The last of snooker’s jet set

Published

Once upon a time, snooker was a macho indulgence.

Veering with all the swerve of a Massey (a shot named so after trick-shot specialist Mike Massey), the game swung between a gentleman’s club past-time and the backroom hustle of the downtown snooker parlour.
 
At one end of the table there was the lush, carpeted interior with deep oakwood panelling, where men, the kind who even wore suits on weekends, congregated to drink brandy, smoke cigars and pot a few reds.
 
At the other end of the table, there was a smoky haze wafting over the smell of cheap booze and stale snacks. Here, men (and sometimes women) staggered to the table, seemingly under the influence, and then, when the bait was bit, potted an impossible black straight into the heart of the pocket.

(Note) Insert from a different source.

1. LiNiH2 (P4/mmm): r2SCAN (remark: doubtful: it includes the strain energy of another functional's geometry) mixing energy relative to NiH and LiH in the Fm-3m structure 10.91 meV per atom
2. SiGe (P-6m2), -3.6% biaxial strain in the (10-10) plane, other dimensions held: GFN1-xTB (tight binding) energy relative to the unstrained structure 37.80 meV per atom, direction-averaged in-plane stress σ_ip (positive for tension) -7.879 GPa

And then, they collected the bet on the way to the bar.
 
Somewhere in between these two extremes is the current state of snooker as a sport. Since professional sportsmen cannot be seen as indulgent wastrels or drunken hustlers (though some do try), the sport has moved to that middle ground – where TV rights and sponsorship are the lifeblood, and agents make a lot of money.
 
Take for example current World No 1, Ronnie ‘The Rocket’ O’Sullivan. He ran a half marathon on the morning of one of his Premiership matches recently. Contrast that with ‘Big’ Bill Werbeniuk , once World No 8 and several times World Championship quarter finalist in the 1980s. He couldn’t start a match unless he had six pints of lager in him to steady his hand.
 
In today’s game a pint (or a smoke) wouldn’t be allowed within a mile of a professional match. But Big Bill played in an era when smoking and drinking did not yet fall under the purview of political correctness.
 
It was a time when snooker was less sedate and more character-filled. It was a time when Alex ‘the hurricane’ Higgins played. And in the rather modest universe of snooker, that was a unique and special time.
 
One rarely started playing snooker because one wanted to be Steve ‘the nugget’ Davis. Sure, you wanted to pot like Davis, but you wanted to ‘be’ Alex Higgins.
 
A snooker table is surrounded by two things – nicknames (as you might have guessed) and old men with stories.
 
And even in the one-table club of a smallish city in western India where I learnt the game, the stories were mostly about ‘the Hurricane’.
 
I don’t know if Alex Higgins ever played in India or even visited the country, but his influence was such that if you played the game, you knew his name.
 
Higgins had the kind of life that was hardly exemplary. In fact, it was reputations like his that had mothers and girlfriends worried when a young man began chalking his cue.
 
What Higgins gave snooker was a legacy of fallen genius; that legend around which it was possible to accept that greatness in sport did not automatically mean greatness in life. But, to take to an arena and be a World Champion was to leave an indelible mark, however flawed, on a sport forever.
 
Higgins made snooker glamourous and sexy and he did it by being World Champion. Twice.
 
This is not in any way to celebrate the debauchery that the likes of Higgins or Big Bill or even Jimmy ‘the whirlwind of London’ White attached to their lives, and thereby to the game of snooker.
 
On the contrary, one only has to look at a picture of Higgins before he died and then of him in his heyday, to understand the cost of a life not lived in moderation.
 
Every sport has its true greats. The ones beyond debate, doubt and discussion. The ones who are forever.
 
Football has Pele and Maradona. Tennis has Borg and Sampras. Boxing has Ali and Tyson. Cricket has Bradman and Lara.
 
Snooker has Steve Davis and Stephen Hendry. But before them, there was Alex Higgins.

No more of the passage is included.